◆ **What the exercise asks**:
Only one portion of the data is to be written out: from the line bearing "PBEsol | 31 |" through the line bearing "YLuSbTe & C2/m". Write it exactly as it appears.

(Data provided Opens)

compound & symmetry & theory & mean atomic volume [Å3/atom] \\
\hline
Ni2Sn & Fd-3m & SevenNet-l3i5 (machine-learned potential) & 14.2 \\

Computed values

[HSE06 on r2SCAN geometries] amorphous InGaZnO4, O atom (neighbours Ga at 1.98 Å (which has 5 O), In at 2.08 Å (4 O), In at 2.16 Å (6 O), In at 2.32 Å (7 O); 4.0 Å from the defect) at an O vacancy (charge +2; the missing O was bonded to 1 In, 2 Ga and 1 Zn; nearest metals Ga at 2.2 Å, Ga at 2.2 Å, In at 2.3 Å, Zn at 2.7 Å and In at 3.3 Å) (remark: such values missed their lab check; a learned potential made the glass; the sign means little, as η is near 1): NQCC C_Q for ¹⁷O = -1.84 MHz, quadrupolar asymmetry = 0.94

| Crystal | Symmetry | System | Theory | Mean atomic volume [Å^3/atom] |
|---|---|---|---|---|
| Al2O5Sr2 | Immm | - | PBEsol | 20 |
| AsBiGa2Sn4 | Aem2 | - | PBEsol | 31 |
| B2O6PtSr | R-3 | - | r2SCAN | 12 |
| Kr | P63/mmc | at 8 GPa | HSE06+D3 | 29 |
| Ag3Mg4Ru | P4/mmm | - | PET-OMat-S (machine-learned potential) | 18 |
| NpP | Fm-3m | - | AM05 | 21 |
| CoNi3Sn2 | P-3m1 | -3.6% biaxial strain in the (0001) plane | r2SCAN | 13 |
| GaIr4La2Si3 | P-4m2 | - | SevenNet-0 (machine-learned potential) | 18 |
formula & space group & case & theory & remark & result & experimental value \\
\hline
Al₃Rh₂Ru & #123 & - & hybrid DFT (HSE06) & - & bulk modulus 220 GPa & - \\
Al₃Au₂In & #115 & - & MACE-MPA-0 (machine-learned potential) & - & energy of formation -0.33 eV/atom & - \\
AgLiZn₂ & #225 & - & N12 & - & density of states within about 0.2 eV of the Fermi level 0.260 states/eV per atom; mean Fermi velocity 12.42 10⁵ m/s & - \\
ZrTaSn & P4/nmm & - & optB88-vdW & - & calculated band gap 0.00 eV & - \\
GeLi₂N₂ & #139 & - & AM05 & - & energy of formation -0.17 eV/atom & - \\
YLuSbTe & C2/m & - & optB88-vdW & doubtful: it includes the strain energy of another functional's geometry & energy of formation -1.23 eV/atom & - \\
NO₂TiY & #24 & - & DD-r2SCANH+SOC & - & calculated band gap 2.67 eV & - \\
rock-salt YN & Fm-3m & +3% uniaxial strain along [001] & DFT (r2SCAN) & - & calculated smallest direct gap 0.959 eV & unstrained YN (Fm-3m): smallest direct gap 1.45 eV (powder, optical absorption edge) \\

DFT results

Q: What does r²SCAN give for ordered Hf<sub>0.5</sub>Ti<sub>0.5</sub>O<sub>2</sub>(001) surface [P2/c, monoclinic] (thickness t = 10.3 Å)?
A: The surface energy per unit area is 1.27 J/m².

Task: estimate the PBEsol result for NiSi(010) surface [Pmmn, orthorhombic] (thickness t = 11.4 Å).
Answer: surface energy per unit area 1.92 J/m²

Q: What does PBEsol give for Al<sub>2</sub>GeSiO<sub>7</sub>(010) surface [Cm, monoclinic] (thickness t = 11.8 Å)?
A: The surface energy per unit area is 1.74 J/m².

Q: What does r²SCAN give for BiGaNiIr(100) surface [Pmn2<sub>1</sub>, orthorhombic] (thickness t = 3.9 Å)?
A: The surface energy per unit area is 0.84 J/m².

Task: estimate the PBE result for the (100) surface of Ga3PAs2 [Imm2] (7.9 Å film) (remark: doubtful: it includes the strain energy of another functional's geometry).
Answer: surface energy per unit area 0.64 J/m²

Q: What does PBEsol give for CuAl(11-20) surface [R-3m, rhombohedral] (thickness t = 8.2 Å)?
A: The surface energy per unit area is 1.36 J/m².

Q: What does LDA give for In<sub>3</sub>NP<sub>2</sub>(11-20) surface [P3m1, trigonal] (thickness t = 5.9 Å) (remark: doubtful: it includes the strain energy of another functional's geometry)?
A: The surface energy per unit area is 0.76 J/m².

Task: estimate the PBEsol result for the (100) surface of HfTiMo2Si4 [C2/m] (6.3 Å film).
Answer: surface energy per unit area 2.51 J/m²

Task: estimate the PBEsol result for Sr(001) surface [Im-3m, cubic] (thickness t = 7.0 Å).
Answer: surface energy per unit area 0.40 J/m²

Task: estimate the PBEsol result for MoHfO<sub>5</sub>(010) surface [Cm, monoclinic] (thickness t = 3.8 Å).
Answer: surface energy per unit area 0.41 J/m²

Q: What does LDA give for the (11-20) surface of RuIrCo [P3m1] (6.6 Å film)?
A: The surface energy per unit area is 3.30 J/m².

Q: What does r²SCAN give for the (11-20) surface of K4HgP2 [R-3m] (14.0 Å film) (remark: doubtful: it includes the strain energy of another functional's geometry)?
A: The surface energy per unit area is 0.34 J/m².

(Data provided Closes)

◆ **Output for this exercise**:
| AsBiGa2Sn4 | Aem2 | - | PBEsol | 31 |
| B2O6PtSr | R-3 | - | r2SCAN | 12 |
| Kr | P63/mmc | at 8 GPa | HSE06+D3 | 29 |
| Ag3Mg4Ru | P4/mmm | - | PET-OMat-S (machine-learned potential) | 18 |
| NpP | Fm-3m | - | AM05 | 21 |
| CoNi3Sn2 | P-3m1 | -3.6% biaxial strain in the (0001) plane | r2SCAN | 13 |
| GaIr4La2Si3 | P-4m2 | - | SevenNet-0 (machine-learned potential) | 18 |
formula & space group & case & theory & remark & result & experimental value \\
\hline
Al₃Rh₂Ru & #123 & - & hybrid DFT (HSE06) & - & bulk modulus 220 GPa & - \\
Al₃Au₂In & #115 & - & MACE-MPA-0 (machine-learned potential) & - & energy of formation -0.33 eV/atom & - \\
AgLiZn₂ & #225 & - & N12 & - & density of states within about 0.2 eV of the Fermi level 0.260 states/eV per atom; mean Fermi velocity 12.42 10⁵ m/s & - \\
ZrTaSn & P4/nmm & - & optB88-vdW & - & calculated band gap 0.00 eV & - \\
GeLi₂N₂ & #139 & - & AM05 & - & energy of formation -0.17 eV/atom & - \\
YLuSbTe & C2/m & - & optB88-vdW & doubtful: it includes the strain energy of another functional's geometry & energy of formation -1.23 eV/atom & - \\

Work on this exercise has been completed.